1. Indexing and Fusion of Big Data
In this scenario, the search platform indexes content that is resident in a big data repository or “holding area” such as Hadoop Distributed File System (HDFS). As discussed in my earlier post, such information is typically under control of data scientists and not easily accessible to end users. Furthermore, the connections and relationships to information in other enterprise systems are not always apparent in the isolation of a big data laboratory. This is where enterprise search can step in by enabling search that goes across both the big data repository and other organizational information. This fusion of enterprise application data and data that has been placed in the big data lab can provide a unique view and insights that would not otherwise be apparent to both the analyst and the everyday user.

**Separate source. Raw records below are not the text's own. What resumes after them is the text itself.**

Q: What does BLYP give for TiHf8 [P6/mmm]?
A: The electronic density of states near the Fermi level (within about 0.4 eV) is 1.089 states/eV per atom.

Task: estimate the HSE06 result for a neutral Nb vacancy (site 5 of 5) in InMoNb14 [#123] (32-atom supercell).
Answer: electronic density of states near the Fermi level (within about 0.4 eV) 0.853 states/eV per atom

Task: estimate the PBEsol result for In8IrLa2 [#123].
Answer: electronic density of states near the Fermi level (within about 0.4 eV) 0.407 states/eV per atom

Q: What does r2SCAN give for ordered Ba0.5Ca0.5N2 [#5]?
A: The electronic density of states near the Fermi level (within about 0.4 eV) is 0.470 states/eV per atom.

Task: estimate the r2SCAN-L result for a Te-for-P substitution in CoCrP [#62] (1 out of 8).
Answer: electronic density of states near the Fermi level (within about 0.4 eV) 0.848 states/eV per atom, DOS spin polarization near E_F 42.03 %, net spin magnetic moment per cell 17.22 μB and maximum atom-resolved spin moment 2.114 μB

Task: estimate the LDA result for an Au-for-Ir substitution in Ir2ZnZr [#225] (1 out of 16).
Answer: electronic density of states near the Fermi level (within about 0.4 eV) 0.372 states/eV per atom

Task: estimate the HSE06 result for a Sn-for-Ga substitution in CuGaIrPd [#216] (1 out of 8).
Answer: electronic density of states near the Fermi level (within about 0.4 eV) 0.219 states/eV per atom

Q: What does LDA give for a neutral Mo vacancy in TiNbMo2Al12 [I4/mmm] (32-atom cell)?
A: The electronic density of states near the Fermi level (within about 0.4 eV) is 0.309 states/eV per atom.

Q: What does LDA give for MoTa3W2 [#65]?
A: The electronic density of states near the Fermi level (within about 0.4 eV) is 0.722 states/eV per atom.

Q: What does HSE06 give for Y4InSe2S [I4/mmm]?
A: The electronic density of states near the Fermi level (within about 0.4 eV) is 0.237 states/eV per atom, the shear modulus (VRH average) is 44.58 GPa, the aggregate Young's modulus Y (VRH) is 111.3 GPa, the elastic constant C11 is 176.4 GPa, the elastic constant C12 is 21.41 GPa and the elastic constant C13 is 20.85 GPa.

Q: What does HSE06 give for a Zr-for-Ta substitution in 211 MAX phase AlCTa2 (doped with 6.25% zirconium)?
A: The electronic density of states near the Fermi level (within about 0.4 eV) is 0.247 states/eV per atom.

Q: What does r2SCAN give for BePb3S4 [#215]?
A: The electronic density of states near the Fermi level (within about 0.4 eV) is 0.110 states/eV per atom.

Q: What does optPBE-vdW give for CaY3Si8 [P-4m2]?
A: The electronic density of states near the Fermi level (within about 0.4 eV) is 0.357 states/eV per atom.

Q: What does PBEsol give for a Li-for-Pd substitution in δ-Al3Pd2 (1 out of 18)?
A: The electronic density of states near the Fermi level (within about 0.4 eV) is 0.245 states/eV per atom.

Task: estimate the r2SCAN+rVV10 result for a Pt-for-Ga substitution in Co2FeGa [#225] (1 out of 8).
Answer: electronic density of states near the Fermi level (within about 0.4 eV) 0.459 states/eV per atom, DOS spin polarization near E_F -25.20 %, net spin magnetic moment per cell 44.33 μB and maximum atom-resolved spin moment 3.004 μB

Q: What does r2SCAN give for Ni9YZr2 [#123] (remark: doubtful)?
A: The electronic density of states near the Fermi level (within about 0.4 eV) is 0.501 states/eV per atom.

Q: What does vdW-DF-cx give for Cu substituting for Zn in Ba2ZnSi3 [Fmmm] (1 in 4)?
A: The electronic density of states near the Fermi level (within about 0.4 eV) is 0.411 states/eV per atom.

Task: estimate the PBEsol result for a Bi-for-Ge substitution in Cu7Ge [#225] (1 out of 4) (remark: doubtful).
Answer: electronic density of states near the Fermi level (within about 0.4 eV) 0.323 states/eV per atom

Task: estimate the rev-vdW-DF2 result for a neutral Se vacancy (site 3 of 3) in S5Se3Ta2W2 [#156] (36-atom supercell).
Answer: electronic density of states near the Fermi level (within about 0.4 eV) 0.325 states/eV per atom

Task: estimate the optB88-vdW result for Ge4Pt3Sr2Zn [#115].
Answer: electronic density of states near the Fermi level (within about 0.4 eV) 0.435 states/eV per atom

Task: estimate the PBEsol result for a Si-for-Ga substitution in GaTi3Zn2 [#12] (1 out of 6).
Answer: electronic density of states near the Fermi level (within about 0.4 eV) 0.879 states/eV per atom

Q: What does HSE06 give for Ta2W3Si10 [C2/m]?
A: The electronic density of states near the Fermi level (within about 0.4 eV) is 0.188 states/eV per atom.

Task: estimate the PBEsol result for a Pd-for-Al substitution in B2 AlRu [#221] (1 out of 16).
Answer: electronic density of states near the Fermi level (within about 0.4 eV) 0.798 states/eV per atom

Q: What does AM05 give for Fe2MnNi3Pd3 [#155]?
A: The electronic density of states near the Fermi level (within about 0.4 eV) is 0.857 states/eV per atom, the DOS spin polarization near E_F is -40.64 % and the maximum atom-resolved spin moment is 3.557 μB.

Computed values

According to r2SCAN+rVV10, tetragonal P42/nmc ZrO2 with La and Nb substituting 6.25% and 6.25% of the cations, respectively (0% biaxial strain relative to the polar phase's (001) plane, lowest-energy orientation for this phase, one Zr28La2Nb2O64 SQS cell) has a mean Born effective charge of La of 4.29 e, a mean Born effective charge of Zr of 5.45 e, a mean Born effective charge of Nb of 6.06 e and a mean Born effective charge of O of -2.71 e.
At the r2SCAN+rVV10 level, ZrO2 in the tetragonal P42/nmc structure with La replacing 6.25% of the cations, charge-balanced by vacancies on 1.56% of the O sites (-2% biaxial strain relative to the polar phase's (001) plane, lowest-energy orientation for this phase, one Zr30La2O63 SQS cell) shows a mean Born effective charge of La of 4.29 e, a mean Born effective charge of Zr of 5.41 e and a mean Born effective charge of O of -2.71 e.
At the r2SCAN+rVV10 level, tetragonal P42/nmc ZrO2 with La and Ta substituting 6.25% and 6.25% of the cations, respectively (fully relaxed, single Zr28La2Ta2O64 SQS) shows a mean Born effective charge of La of 4.28 e, a mean Born effective charge of Zr of 5.45 e, a mean Born effective charge of Ta of 6.12 e and a mean Born effective charge of O of -2.71 e.
According to r2SCAN+rVV10, tetragonal (P42/nmc) Hf0.5Zr0.5O2 with La on 12.5% of the cation sites, Ge on 6.25% of the cation sites and compensating vacancies on 3.12% of the O sites (stress-free, one quasi-random Hf13Zr13La4Ge2O62 cell) (remark: the tetragonal cell is distorted, and is tetragonal only on average; the atoms moved further after the cell was relaxed, which leaves some stress) has a mean Born effective charge of La of 4.26 e, a mean Born effective charge of Hf of 5.23 e, a mean Born effective charge of Zr of 5.28 e, a mean Born effective charge of Ge of 3.91 e and a mean Born effective charge of O of -2.61 e.
At the r2SCAN+rVV10 level, polar orthorhombic HfO2 whose cation sites are 6.25% La and 6.25% Al, with 3.12% of the O sites vacant to compensate (fully relaxed, single Hf28La2Al2O62 SQS) (remark: the polar phase is strongly distorted) shows a mean Born effective charge of La of 4.22 e, a mean Born effective charge of Hf of 5.12 e, a mean Born effective charge of Al of 3.34 e and a mean Born effective charge of O of -2.56 e.
According to r2SCAN+rVV10, polar orthorhombic Hf0.5Zr0.5O2 whose cation sites are 6.25% La and 3.12% Ti, with 1.56% of the O sites vacant to compensate (fully relaxed, single Zr15Hf14La2TiO63 SQS) has a mean Born effective charge of La of 4.32 e, a mean Born effective charge of Hf of 5.22 e, a mean Born effective charge of Zr of 5.34 e, a mean Born effective charge of Ti of 5.16 e and a mean Born effective charge of O of -2.65 e.
According to r2SCAN+rVV10, tetragonal (P42/nmc) ZrO2 with La on 6.25% of the cation sites and V on 6.25% of the cation sites (stress-free, one quasi-random Zr28La2V2O64 cell) has a mean Born effective charge of La of 4.32 e, a mean Born effective charge of Zr of 5.46 e, a mean Born effective charge of V of 4.80 e and a mean Born effective charge of O of -2.68 e.
At the r2SCAN+rVV10 level, polar orthorhombic (Pca21) HfO2 with La on 3.12% of the cation sites, Sc on 3.12% of the cation sites and compensating vacancies on 1.56% of the O sites (stress-free, one quasi-random Hf30LaScO63 cell) shows a mean Born effective charge of La of 4.25 e, a mean Born effective charge of Hf of 5.18 e, a mean Born effective charge of Sc of 4.01 e and a mean Born effective charge of O of -2.60 e.
According to r2SCAN+rVV10, tetragonal P42/nmc Hf0.5Zr0.5O2 with La and W substituting 12.5% and 6.25% of the cations, respectively (fully relaxed, single Hf13Zr13La4W2O64 SQS) (remark: the tetragonal cell is distorted, and is tetragonal only on average) has a mean Born effective charge of La of 4.28 e, a mean Born effective charge of Hf of 5.32 e, a mean Born effective charge of Zr of 5.36 e, a mean Born effective charge of W of 7.04 e and a mean Born effective charge of O of -2.66 e.
According to r2SCAN+rVV10, polar o-ZrO2 with 6.25% of the cations replaced by La and 1.56% of the O sites left vacant as compensation (fully relaxed, single Zr30La2O63 SQS) has a mean Born effective charge of La of 4.31 e, a mean Born effective charge of Zr of 5.35 e and a mean Born effective charge of O of -2.68 e.
According to r2SCAN+rVV10, P42/nmc-phase HfO2 with 6.25% La and 6.25% Gd cation substitution, compensated by vacancies on 3.12% of the O sites (fully relaxed, single Hf28La2Gd2O62 SQS) (remark: the tetragonal cell is distorted, and is tetragonal only on average) has a mean Born effective charge of La of 4.24 e, a mean Born effective charge of Hf of 5.20 e, a mean Born effective charge of Gd of 4.03 e and a mean Born effective charge of O of -2.62 e.
According to r2SCAN+rVV10, polar o-Hf0.5Zr0.5O2 with 6.25% of the cations replaced by La and 1.56% of the O sites left vacant as compensation ((111)-oriented film at +3% biaxial strain, single Hf15Zr15La2O63 special quasirandom structure) has a mean Born effective charge of La of 4.26 e, a mean Born effective charge of Hf of 5.24 e, a mean Born effective charge of Zr of 5.28 e and a mean Born effective charge of O of -2.64 e.
According to r2SCAN+rVV10, monoclinic (P21/c) ZrO2 with La on 3.12% of cation sites and Cl on 1.56% of anion sites (fully relaxed, single Zr31LaO63Cl SQS) has a mean Born effective charge of La of 4.36 e, a mean Born effective charge of Zr of 5.30 e, a mean Born effective charge of O of -2.66 e and a mean Born effective charge of Cl of -1.21 e.
At the r2SCAN+rVV10 level, tetragonal (P42/nmc) ZrO2 with La on 12.5% of the cation sites, Ge on 6.25% of the cation sites and compensating vacancies on 3.12% of the O sites (stress-free, one quasi-random Zr26La4Ge2O62 cell) (remark: the tetragonal cell is distorted, and is tetragonal only on average) shows a mean Born effective charge of La of 4.23 e, a mean Born effective charge of Zr of 5.38 e, a mean Born effective charge of Ge of 3.87 e and a mean Born effective charge of O of -2.65 e.
According to r2SCAN+rVV10, monoclinic (P21/c) HfO2 with La on 6.25% of the cation sites, compensating vacancies on 1.56% of the O sites and uncompensated vacancies on 1.56% of the O sites (stress-free, one quasi-random Hf30La2O62 cell) has a mean Born effective charge of La of 3.99 e, a mean Born effective charge of Hf of 5.09 e and a mean Born effective charge of O of -2.59 e.
At the r2SCAN+rVV10 level, m-phase Hf0.5Zr0.5O2 (P21/c) containing lanthanum at 12.5% and niobium at 12.5% of all cations (fully relaxed, single Hf12Zr12La4Nb4O64 SQS) (remark: the monoclinic phase is strongly distorted) shows a mean Born effective charge of La of 4.31 e, a mean Born effective charge of Hf of 5.26 e, a mean Born effective charge of Zr of 5.30 e, a mean Born effective charge of Nb of 6.18 e and a mean Born effective charge of O of -2.63 e.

2. Indexing and Search of Big Data Analytics
Most of the hard work done in the typical big data lab is designed to drive analytics. A single project could produce an extremely large number of results “packages” that are stored in individual files, aggregated into a single large file, or stored as database records. Future navigation and recall of these results, either individually or in related sets, can be problematic. If they are viewed once and allowed to languish on a file server somewhere, future value may be lost. What if we were to index these analytic products and make them accessible to a broader range of users, over time? Results from analytics can also of course be merged with results from other supported data sources, providing a critical fusion function for deeper insight into the business or mission context of the analysis.
3. Access and Loading of Content from Diverse Data Sources
The typical big data deployment needs to be “fed” data from wherever it is generated or collected. This step usually involves creation of custom data adapters. A robust enterprise search platform such as Vivisimo’s Velocity has the ability to collect data from a wide range of external systems, transform it into a format that is useful for merging with other data, and passed along for processing in a big data project. This process may bypass the normal indexing step, in which case the search platform is providing something similar to an “extract, transform and load” function.
4. Bulk Processing and Conversion of Extremely Large Data Sets
An enterprise search system can use the distributed batch processing capabilities of a big data framework such as Hadoop and MapReduce to perform bulk processing tasks such as entity extraction and document conversion against extremely large data sets. In this use case, the native analysis, conversion and metadata extraction processes of the search platform are either deployed within MapReduce or replaced with equivalent functions. The search system could then then ingest the output of these processes and pass it along to the indexing stage of the pipeline. This is an attractive option for truly massive data sets, and where organizations already have invested in big data processing infrastructure to leverage commodity hardware for massively parallel processing.
In a future post, I’ll explore the business side of big data optimization, identifying applications and business solutions that can be deployed using these four scenarios, plus any that are introduced in future discussions.
Are you using search as part of your big data project, or do you plan to do so? What is the deployment architecture? How does search integrate with your other big data infrastructure? What business problems do you propose to solve?